Millennium Post

Swedish Ericsson suffers 14% quarterly profit drop

Sluggish broadband demand in North America is hurting Ericsson, the world’s largest networks maker, which reported on Thursday a 14 per cent drop in first-quarter net profit to 1.5 billion kronor ($173 million) despite a rise in global sales. The Stockholm-based company cautioned that no immediate improvement was expected in networks operations in the United States, partly because of increased competition. Ericsson stock plunged 8 percent to 101.60 kronor in morning trading in Stockholm.

Revenue increased 13 percent to 53.5 billion kronor ($6.2 billion) in the first quarter, driven by strong demand in India and North East Asia. It signed 27 professional services contracts in the period, including “a major multi-country contract in Europe,” it said.

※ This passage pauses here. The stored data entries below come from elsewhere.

Properties predicted by machine learning for materials that may not exist (not first-principles results).

crystal, symmetry, case, functional, remark, result
triclinic Ca2V2O7 (101) on top of 3C-Ag (110), -, -, ML-r2SCAN+rVV10, this method failed a lab check, separation work 0.7 J m-2
Mo3C2, Immm, (0 1 1) surface, ML-r2SCAN+rVV10, -, WF 4.2 eV
Sr2GeO3, P6_3mc, "Ge hopping between interstitial positions, ion charge: 2, path: the easiest", ML-r2SCAN on a learned potential's paths, -, migration barrier 0.5 eV
film of tetragonal Zr3Ge (110) on orthorhombic ZnSiN2 (010), -, -, ML-r2SCAN+rVV10 with HSE06 band edges, this method failed a lab check, electron Schottky barrier 2.1 eV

CEO Hans Vestberg said the company would continue to save costs, announcing 850 new job cuts in Sweden, bringing the total to more than 3,000. He said Ericsson would continue “to proactively identify efficiency opportunities,” with a 9-billion-kronor savings program fully implemented by 2017. The company said it expects the continuation of “the fast pace of 4G deployments in mainland China,” where sales grew 23 percent in the period.

Latin America, which accounts for less than 5 percent of Ericsson’s sales, was the only region to show a drop in sales of 3 per cent while sales were flat in its largest market, the United States, which makes up more than 12 percent of the company’s trade.